There was even a song educating children about rhyming slang (great!).

But that cute little Banks boy was the key to the movie. Because he was a believer.

He was the one who ‘found’ Mary Poppins through childlike abandonment. He was the one who instantly believed the magic was real, unlike his older siblings who took a little longer to come to the party. He was the one with the wide-eyed looks of wonder and joy.

And he nailed his delivery.

Because, you see, adults don’t believe in magic. This was a clear message in the film. They don’t believe of course, because adults know that there must be science and rationalisation behind everything, right?

“Yes, logic is the rock of our foundation.”

The movie was set in “The Great Slump” of the 1930s but that quote sounds straight out of 2019 Western society to me.

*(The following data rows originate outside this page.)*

# Optical properties: Rb3Cu2SeBr3, polymorph S15

The nominal charges in Rb3Cu2SeBr3 are Rb +1, Cu +1, Se -2 and Br -1.

Optical properties of Rb3Cu2SeBr3 in polymorph S15
Structure: S15 (P1), 36 atoms
Method: independent electrons in r²SCAN+rVV10, shifted by 0.67 eV to HSE06's gap
Left out: excitons, local fields (not in the ±; a field response has them), transitions that need a phonon, spin–orbit coupling in the spectrum, bands over 22 eV up
Not converged: absorption just above the edge, and so its onset and a film's efficiency
Not converged with the k-mesh: the birefringence



VASP, diagonal of the static dielectric tensor before the shift (principal values and birefringence use the whole tensor)
     E(ev)        X           Y           Z
    0.000000    4.793719    4.622019    3.922985

VASP, HSE06's levels at the band edges (eV)
 k-point     7 :      -0.2500    0.3333    0.0000
  band No.  band energies     occupation
    151       0.4650      2.00000
    152       0.8836      2.00000
    153       3.0432      0.00000
    154       3.9258      0.00000
 k-point     1 :       0.0000    0.0000    0.0000
  band No.  band energies     occupation
    151       0.3581      2.00000
    152       0.6406      2.00000
    153       1.9538      0.00000
    154       3.0342      0.00000

Direct transitions in r²SCAN+rVV10, with oscillator strengths f along x, y, z
lowest: 0.594 eV at (0.438, 0.5, 0), (Cu d 62% and Se p 32%) → (Cu d 40%, Cu p 26%, Se p 15% and Cu s 12%), f = 0.1744, 0.1415, 0.0014

First and highest prominent peaks of the mean ε₂ below 11 eV
1.54 eV: 0.79, Cu d → Cu d 25% and Cu d → Cu p 19%
8.16 eV: 4.16, Br p → Rb d 19% and Cu d → Rb d 8%
10.48 eV: 3.76, Br p → Rb d 34% and Cu d → Rb d 15%

Highest prominent peak of the loss function below 22 eV
22.1 eV: 1.34
the last 2 eV aren't reliable (no local fields, and the bands are running out); highest peak before them, 20.4 eV: 1.08

Colour of daylight after 10 µm (CIELAB)
after the shift: L* 0, a* 0, b* 0
with no shift: L* 0, a* 0, b* 0

Values (± is the change between k-meshes, and at least the last digit; the spectrum's two meshes share their count along a₃)
Gap in r²SCAN+rVV10 (eV): 0.40
Gap in HSE06 (eV): 1.07 ± 0.02
Least direct gap after the shift (eV): 1.27 ± 0.02
Gap in HSE06 with r²SCAN's spin–orbit change (eV): 1.06 ± 0.02
Mean electronic permittivity after the shift: 3.93 ± 0.02
Most that the missing bands could add to it, by the sum rule: 0.18
Mean permittivity with no shift: 4.44
Mean index at 1064 nm: 2.095 ± 0.028
Birefringence at 1064 nm without local fields: 0.285 ± 0.082
Energy at which absorption first reaches 1 per µm (eV): 1.38 ± 0.06
Absorption 0.5 eV above the least direct gap (1/µm): 1.3 ± 2.7
Exciton's radius in the hydrogen model (Å): 5.4 (under the model's least radius, 8; binding: no value)
Ideal solar efficiency of a 500 nm film (%): 23.2 ± 2.0
Solar limit of a perfect absorber with the same gap (%): 32.2 ± 0.4



Wall time and hardware
Rough PBE steps, only to start the orbitals (for the spectrum), in VASP at 600 eV, 36 atoms of S15 (P1), 11 k-points, 186 bands: 685 s on 16 CPU cores (AMD EPYC)
r²SCAN+rVV10, self-consistent (for the spectrum), in VASP at 600 eV, 36 atoms of S15 (P1), 11 k-points, 186 bands: 1294 s on 16 CPU cores (AMD EPYC)
r²SCAN+rVV10, dielectric function at the held density (for the spectrum), in VASP at 600 eV, 36 atoms of S15 (P1), 12 k-points, 480 bands: 1223 s on 16 CPU cores (AMD EPYC)
r²SCAN+rVV10, dielectric function at the held density (for the spectrum), in VASP at 600 eV, 36 atoms of S15 (P1), 20 k-points, 480 bands: 2116 s on 16 CPU cores (AMD EPYC)
r²SCAN+rVV10, dipoles at single k-points at the held density (for the spectrum), in VASP at 600 eV, 36 atoms of S15 (P1), 3 k-points, 208 bands: 435 s on 16 CPU cores (AMD EPYC)
Rough PBE steps, only to start the orbitals (for HSE06's gap; the 3 starts that it took to settle the electrons), in VASP at 500 eV, 36 atoms of S15 (P1), 7 k-points, 186 bands: 1324 s on 16 CPU cores (AMD EPYC)
r²SCAN, self-consistent (for HSE06's gap; the 4 passes that it took to settle the electrons), in VASP at 500 eV, 36 atoms of S15 (P1), 7 k-points, 186 bands: 4665 s on 16 CPU cores (AMD EPYC)
r²SCAN, continued with the band edges' points (for HSE06's gap), in VASP at 500 eV, 36 atoms of S15 (P1), 8 k-points, 185 bands: 333 s on 16 CPU cores (AMD EPYC)
HSE06, self-consistent from converged r²SCAN orbitals (for HSE06's gap), in VASP at 500 eV, 36 atoms of S15 (P1), 8 k-points, 168 bands: 8023 s on 16 CPU cores (AMD EPYC)
Rough PBE steps, only to start the orbitals (for the error bar of HSE06's gap; the 2 starts that it took to settle the electrons), in VASP at 500 eV, 36 atoms of S15 (P1), 4 k-points, 188 bands: 343 s on 16 CPU cores (AMD EPYC)
r²SCAN, self-consistent (for the error bar of HSE06's gap; the 2 passes that it took to settle the electrons), in VASP at 500 eV, 36 atoms of S15 (P1), 4 k-points, 188 bands: 1508 s on 16 CPU cores (AMD EPYC)
r²SCAN, continued with the band edges' points (for the error bar of HSE06's gap), in VASP at 500 eV, 36 atoms of S15 (P1), 5 k-points, 188 bands: 121 s on 16 CPU cores (AMD EPYC)
HSE06, self-consistent from converged r²SCAN orbitals (for the error bar of HSE06's gap), in VASP at 500 eV, 36 atoms of S15 (P1), 5 k-points, 176 bands: 1672 s on 16 CPU cores (AMD EPYC)
Rough PBE steps, only to start the orbitals (for the spin–orbit change), in VASP at 500 eV, 36 atoms of S15 (P1), 4 k-points, 188 bands: 215 s on 16 CPU cores (Intel(R) Xeon(R) Processor @ 2.80GHz)
r²SCAN, self-consistent (for the spin–orbit change), in VASP at 500 eV, 36 atoms of S15 (P1), 4 k-points, 188 bands: 263 s on 16 CPU cores (Intel(R) Xeon(R) Processor @ 2.80GHz)
r²SCAN, continued with the band edges' points (for the spin–orbit change), in VASP at 500 eV, 36 atoms of S15 (P1), 5 k-points, 188 bands: 358 s on 16 CPU cores (Intel(R) Xeon(R) Processor @ 2.80GHz)
Rough PBE steps, only to start the orbitals of spinors (for the spin–orbit change), in VASP at 500 eV, 36 atoms of S15 (P1), 6 k-points, 372 bands: 1009 s on 16 CPU cores (Intel(R) Xeon(R) Processor @ 2.80GHz)
r²SCAN with spin–orbit coupling, self-consistent (for the spin–orbit change), in VASP at 500 eV, 36 atoms of S15 (P1), 6 k-points, 372 bands: 2379 s on 16 CPU cores (Intel(R) Xeon(R) Processor @ 2.80GHz)
r²SCAN with spin–orbit coupling, continued with the band edges' points (for the spin–orbit change), in VASP at 500 eV, 36 atoms of S15 (P1), 7 k-points, 372 bands: 2444 s on 16 CPU cores (Intel(R) Xeon(R) Processor @ 2.80GHz)

Further known sources of error: the mesh of k-points or wave vectors.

As a Christian, I’m often told that science and spiritual faith are at loggerheads with one another. This is an opinion I don’t actually hold, considering that The Enlightenment and Western society since then have had far too many Christian scientists reconciling the two, day by day in their laboratories.

However, considering that science, logic and rationalisation are frequently set forth as the bedrock of modern Western society, I found it fascinating that Mary Poppins Returns directed as much disdain towards these values as it did.

In my personal opinion, however, the songs weren’t quite up to standard because I couldn’t remember how a single one of them went about five minutes after walking out of the cinema. This was also my mother’s experience and apparently the experience of other reviewers.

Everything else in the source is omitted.